I wrote the following code to create a random matrix Sigma with specified eigenvalues, and then sample vectors from multivariate normal distribution with zero mean and covariance Sigma.
def generate_data(N, d):
eigenvalues = [0] * (d + 1)
for k in range(1, d + 2):
eigenvalues[k - 1] = k
random_matrix = numpy.random.randn(d + 1, d + 1)
random_orthogonal = numpy.linalg.qr(random_matrix)[0]
sqrt_cov = random_orthogonal @ numpy.diag(numpy.sqrt(eigenvalues))
X = numpy.zeros((N, d + 1))
for i in range(N):
vec = numpy.random.standard_normal(d + 1)
X[i] = sqrt_cov @ vec
After this code, X should be N by d+1 matrix that's been sampled from the desired distribution.

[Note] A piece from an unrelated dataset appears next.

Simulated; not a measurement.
{"property": "energy of slip along a plane", "host": "Ga2O3", "host_structure": "corundum-type", "slip": "slip by 1/3[1 1 -2 0] on (0 0 0 1)", "series": ["The slip by 1/3[1 1 -2 0] on (0 0 0 1) in corundum-type crystals", "Slip in corundum-type Ga2O3"], "definition": "It's the generalised stacking-fault energy: the excess over the perfect crystal, for each unit of area, as the crystal above a plane slips on that below. Its highest value is the unstable fault energy, and isn't a dislocation's Peierls barrier. On the straight path the atoms and the cell relax only along the normal. On the free path they also relax sideways, at right angles to the vector. No atom relaxes along the vector, and the plane keeps its smallest cell, so a lower route may exist. This slip was chosen for its wide gap and short vector, and needn't be one that the crystal uses. Where the plane has unlike gaps between its layers of atoms, the curve is for one of them, which the structure shows.", "method": "r²SCAN, with plane waves and PAW, in a leaning periodic cell of 50 atoms with no vacuum, and one slip plane in its 22 Å. The learned potential PET-MAD mapped 187 shifts, up to 1.7 Å to either side of the straight path, in each of 2 gaps between atomic planes, and chose the gap. Its lowest route gave the free path's starts. The plane waves faded out smoothly about a cutoff of 540 eV, with Gaussian smearing of 0.05 eV, and energies are taken to zero width. It was relaxed on 6×6×1 k-points, and its energy is on 9×9×1. The DFT code's search for lower electronic states ran on each final structure, and included magnetic ones. HSE06, PBEsol and LDA repeated the highest points as single points on r²SCAN's structures, at 510, 510 and 510 eV. The structures were scaled by 1.002 for PBEsol and 0.992 for LDA, which brings the pure host to that functional's own volume. HSE06 took the coarser mesh, and its energies add r²SCAN's change from that to the finer one. There is no spin–orbit coupling, and no vibration or temperature. Neighbours are listed out to 2.35 Å, or to 1.22 times the nearest one's distance if that is more.", "known_errors": "The energy of slip hasn't been checked against measurements. Cells half as long again moved six curves' tops by 0.3% on average. A search on a wider grid, with about four times the points, found no lower unbroken path for any of 20 curves drawn at random. A stable fault at a curve's end is good to about 5 mJ/m² or 3%.", "geometry_r2SCAN": {"vector_in_the_printed_cells_ang": [-4.986, 0.0, 0.0], "its_length_ang": 4.986, "gap_between_the_atomic_planes_ang": 0.595}, "straight_path": {"highest_energy_mJ_per_m2": {"r2SCAN": 2627, "HSE06": 2439, "PBEsol": 2434, "LDA": 2803}, "agreement": "The methods agree on the sign. They span 369, or 14% of their mean size.", "its_share_of_the_vector": 0.56, "steepest_slope_r2SCAN_GPa": 27.71, "curve_r2SCAN": {"share_of_the_vector": [0.062, 0.125, 0.188, 0.25, 0.312, 0.375, 0.438, 0.5, 0.562, 0.625, 0.688, 0.75, 0.812, 0.875, 0.938], "energy_mJ_per_m2": [330, 810, 1095, 1321, 1587, 1927, 2323, 2580, 2627, 2614, 2553, 2377, 1783, 943, 296], "restoring_stress_GPa": [17.38, 11.79, 7.45, 7.56, 9.64, 12.18, 12.31, 3.6, 0.29, -1.08, -3.16, -9.76, -26.85, -24.76, -16.39], "expansion_along_the_normal_ang": [0.04, 0.14, 0.23, 0.29, 0.33, 0.37, 0.45, 0.78, 1.09, 1.11, 0.92, 0.58, 0.23, 0.11, 0.03], "gap_on_the_mesh_eV": [3.72, 3.55, 3.45, 3.43, 3.42, 3.38, 3.27, 3.13, 3.2, 3.19, 3.11, 2.92, 2.98, 3.41, 3.73], "shortest_distance_across_the_plane_ang": ["O–Ga 1.95", "O–Ga 1.95", "Ga–O 1.98", "Ga–O 2.00", "O–Ga 2.04", "O–Ga 2.12", "Ga–O 2.31", "O–Ga 2.94", "Ga–Ga 3.37", "O–O 3.37", "O–O 3.19", "Ga–O 2.85", "O–Ga 2.25", "Ga–O 2.07", "O–Ga 2.03"]}, "at_the_highest_point_r2SCAN": {"on_the_coarser_mesh_mJ_per_m2": 2627, "nearest_inequivalent_atoms": [{"element": "Ga", "height_ang": -2.95, "neighbours_ang": "4 O at 1.976, 1 O at 1.979, 1 O at 1.998", "bader_charge_e": 2.03}, {"element": "Ga", "height_ang": -2.49, "neighbours_ang": "2 O at 1.919, 1 O at 1.933, 3 O at 2.062", "bader_charge_e": 1.99}, {"element": "O", "height_ang": -1.69, "neighbours_ang": "1 Ga at 1.749, 1 Ga at 1.917, 1 Ga at 1.974", "bader_charge_e": -1.28}, {"element": "O", "height_ang": -1.68, "neighbours_ang": "1 Ga at 1.748, 1 Ga at 1.921, 1 Ga at 1.979", "bader_charge_e": -1.29}, {"element": "O", "height_ang": -1.65, "neighbours_ang": "1 Ga at 1.746, 1 Ga at 1.933, 1 Ga at 1.998", "bader_charge_e": -1.28}, {"element": "Ga", "height_ang": -1.51, "neighbours_ang": "3 O at 1.748", "bader_charge_e": 1.88}], "cell_ang": [[4.986, 0.0, 0.0], [2.493, 4.318, 0.0], [-0.312, -1.439, 23.491]], "atoms_ang": ["Ga 2.493 1.439 0.305", "O 4.229 1.311 1.128", "O 6.721 3.007 1.128", "O 1.514 0.000 1.128", "Ga 4.986 2.878 1.943", "Ga 4.986 0.000 2.553", "O 5.742 1.567 3.369", "O 3.250 -0.128 3.368", "O 3.472 2.878 3.369", "Ga 2.493 1.439 4.211", "Ga 4.986 2.878 4.757", "O 1.736 2.750 5.621", "O 1.736 0.128 5.620", "O 4.007 1.439 5.623", "Ga 4.986 0.000 6.559", "Ga 2.493 1.439 7.022", "O 3.250 3.007 7.825", "O 5.742 1.311 7.834", "O 3.472 0.000 7.863", "Ga 4.986 2.878 7.999", "Ga 2.181 0.000 11.027", "O 3.917 -0.128 11.201", "O 1.424 1.567 11.193", "O 3.695 2.878 11.163", "Ga 4.674 1.439 12.005", "Ga 2.181 2.878 12.468", "O 0.445 0.128 13.405", "O 5.431 2.750 13.407", "O 3.160 1.439 13.403", "Ga 2.181 0.000 14.269", "Ga 4.674 1.439 14.816", "O 1.424 1.311 15.658", "O 3.917 3.007 15.658", "O 3.695 0.000 15.657", "Ga 2.181 2.878 16.474", "Ga 2.181 0.000 17.084", "O 2.938 1.567 17.899", "O 0.445 -0.128 17.899", "O 5.653 2.878 17.899", "Ga 4.674 1.439 18.721", "Ga 2.181 2.878 19.315", "O 3.917 2.750 20.139", "O 3.917 0.128 20.139", "O 6.188 1.439 20.139", "Ga 2.181 0.000 20.962", "Ga 4.674 1.439 21.556", "O 2.938 -1.311 22.379", "O 2.938 1.311 22.379", "O 0.667 0.000 22.379", "Ga 2.181 2.878 23.203"]}}, "free_path": "It leapt 3.5 Å sideways between two points, past a ridge that wasn't calculated, so it gives no barrier.", "perfect_crystal_r2SCAN": {"space_group": "R-3c (167)", "unstrained_cell_to_which_the_indices_refer": {"a_ang": 4.986, "b_ang": 4.986, "c_ang": 13.443, "alpha": 90.0, "beta": 90.0, "gamma": 120.0}, "bulk_modulus_at_fixed_shape_and_sites_GPa": 236, "unstrained_gap_eV": 3.55, "atoms": [{"element": "Ga", "neighbours_ang": "3 O at 1.925, 3 O at 2.074", "bader_charge_e": 2.01}, {"element": "O", "neighbours_ang": "2 Ga at 1.925, 2 Ga at 2.074", "bader_charge_e": -1.34}]}, "run_times": ["r²SCAN relaxation of the perfect crystal, in the DFT code (10 atoms): 29 s on 8 vCPUs (AMD EPYC).", "a search of paths of slip on the learned potential PET-MAD (30 atoms): 177 s on 16 vCPUs (AMD EPYC).", "r²SCAN single points of the perfect crystal, in the DFT code (50 atoms): 131 s on 8 vCPUs (AMD EPYC).", "r²SCAN relaxations and single points along a slip, in the DFT code, 31 runs (50 atoms): 106 to 1,377 s each on 16 vCPUs (AMD EPYC, Intel Xeon).", "HSE06 single points on r²SCAN's structures, in the DFT code (50 atoms): 1,242 s on 16 vCPUs (AMD EPYC).", "PBEsol search for the perfect crystal's volume, in the DFT code (10 atoms): 14 s on 8 vCPUs (AMD EPYC).", "PBEsol single points on r²SCAN's structures, in the DFT code (50 atoms): 140 s on 16 vCPUs (AMD EPYC).", "LDA search for the perfect crystal's volume, in the DFT code (10 atoms): 13 s on 8 vCPUs (AMD EPYC).", "LDA single points on r²SCAN's structures, in the DFT code (50 atoms): 366 s on 16 vCPUs (Intel Xeon)."]}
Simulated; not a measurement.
{"formula": "Li3Nd2SmTe6", "space_group": "C2/m", "property": "refractive index and optical absorption", "method": {"name": "r²SCAN+rVV10 by independent particles, moved to HSE06's gap, without excitons, local fields, phonons or spin–orbit coupling", "program": "our DFT code", "known_error": "We have no test with 4f electrons held in the core, and in our tests on 54 other crystals with direct gaps over 1.2 eV, it missed the refractive index measured below the gap by 3% on average."}, "notes": ["If p, d or f levels of Te form a band edge, spin–orbit coupling mixes them, which can brighten a weak or forbidden transition, though not one that parity forbids. The 4f electrons of Nd and Sm are held in the core, so every transition from or to them is missing, and the real crystal can absorb light below these onsets.", "The onsets share the error of HSE06's gap. In our tests on six semiconductors with 4f electrons in the core, HSE06's gap was narrower than the measured one, mostly an edge of absorption, by 0.35 eV on average and by up to 0.6.", "Coordinates of k are in the reciprocal axes of the conventional cell.", "The remaining notes are on the crystal's structure and ground state.", "Nd and Sm are calculated as trivalent, with their 4f electrons held in the core, so those moments and levels are left out. Their PAW files are pslibrary's, regenerated with an added f projector that was set by agreement with VASP.", "Sm's empty 4f level may really lie below the conduction band, and narrow the gap.", "Without spin–orbit coupling, a narrow gap in r²SCAN+rVV10 of a compound of Sb, Te, Hg or Tl can be too wide as well as too narrow.", "With spin–orbit coupling a gap in r²SCAN+rVV10 is usually too narrow, so it needn't be nearer the real one than the gap without.", "The ground state's values with spin–orbit coupling are our DFT code's without it, plus the changes that VASP finds in r²SCAN, since our DFT code can't add it with our PAW files that hold 4f electrons in the core."], "caution": "Some of these results are doubtful; see the notes after them.", "values": {"refractive_index_at_long_wavelengths": 2.8, "electronic_permittivity": 7.86, "refractive_index_at_589_nm": 3.28, "refractive_index_at_589_nm_by_polarisation": {"perpendicular to the ab plane": 3.12, "along b": 3.35, "along a": 3.35}, "birefringence_at_long_wavelengths": 0.118, "birefringence_at_589_nm": 0.229, "abbe_number": null, "onset_of_direct_absorption_at_1_per_μm_eV": 2.56, "onset_above_band_gap_eV": 1.24, "onset_of_direct_absorption_at_10_per_μm_eV": 2.62, "direct_absorption_at_589_nm_per_μm": 0, "efficiency_of_an_ideal_solar_cell_0.5_μm_thick_by_direct_absorption_percent": 5.1}, "structure": {"cell": {"a": 7.661, "b": 13.268, "c": 7.5, "beta": 109.85}, "sites": [["Li", "2a", 0, 0, 0], ["Li", "4g", 0, 0.3334, 0], ["Nd", "4h", 0, 0.1667, 0.5], ["Sm", "2d", 0, 0.5, 0.5], ["Te", "4i", 0.2565, 0, 0.7607], ["Te", "8j", 0.2479, 0.1651, 0.2387]], "relaxed_in": "r²SCAN+rVV10", "starting_structure": "a calculated one from the Alexandria database"}, "ground_state": {"method": "r²SCAN+rVV10", "program": "our DFT code", "energy_above_hull_meV_per_atom": 3, "magnetic_order_without_4f_moments": "none"}, "notes_on_the_results": {"notes": ["Every transition is moved up by 0.36 eV, which makes the least direct gap 2.03 eV, as in HSE06. The band gap in HSE06 is 1.33 eV, and without phonons nothing is absorbed between the two.", "The transition across r²SCAN+rVV10's least direct gap, at the zone-boundary point k = (0.5, 0.5, −0.5), is forbidden or nearly so: its Kane energy 2|p|²/m is under 0.01 eV. The first transition at that point whose mean Kane energy is 1 eV or more lies 0.56 eV higher.", "Direct absorption that is under 1 per μm, but can still matter in a thick piece, begins at the least direct gap of 2.03 eV.", "The polarisations' onsets lie close together: their spread, from where one reaches 1 per μm to where all do, is 0.02 eV.", "Up to 9 eV, the mean ε₂, smoothed by 0.1 eV, has peaks of 16 at 3.0 eV and 12 at 5.0 eV.", "The mean index rises by 0.9396 from 656 to 486 nm, for an Abbe number of 2.4, which doesn't count, since the crystal absorbs at or near those wavelengths.", "Sunlight (AM1.5G) offers 35.3 mA/cm² above the band gap of 1.33 eV, of which a film 500 nm thick on a mirror, with no reflection at its front, absorbs 5.7 by direct transitions. With only the radiative loss of a perfect absorber with that gap, a film's efficiency would be 5.1%. With so indirect a gap a real film also absorbs with a phonon's help, as silicon does, and could be far more efficient.", "Spin–orbit coupling, which is left out, narrows the least direct gap by an estimated 0.07 eV, and may move the onsets by as much.", "The remaining notes are on the crystal's structure and ground state.", "The ground state's band edges weren't searched for again with spin–orbit coupling, so its gap with that may be too wide."]}, "run_times": {"this_property": ["Our DFT code, HSE06 single point with band energies (12 atoms, 36 k-points, bands at 2 k-points): 81 s on 16 vCPUs (AMD EPYC).", "Our DFT code, r²SCAN+rVV10 single point with independent-particle optics (12 atoms, 60 k-points, 148 bands, k·p interpolation between the k-points): 2.6 min on 4 vCPUs (Intel Xeon).", "Our DFT code, r²SCAN+rVV10 single point with independent-particle optics (12 atoms, 60 k-points, 1 k-point for the optics, 38 empty bands): 61 s on 4 vCPUs (Intel Xeon).", "Together these used 36 vCPU-minutes."]}}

Now I want to know what are the eigenvalues of the sample covariance matrix of X. If I am not mistaken, it should be similar to Sigma
def get_sample_covariance(data):
data = data - data.mean(axis=0)
sample_cov = data.T @ data / (data.shape[0] - 1)
return sample_cov
I then plotted the eigenvalues of sample_cov
I expected a roughly linear function, going from d (which was 500) to 1. I got this
What gives? Where's the mistake?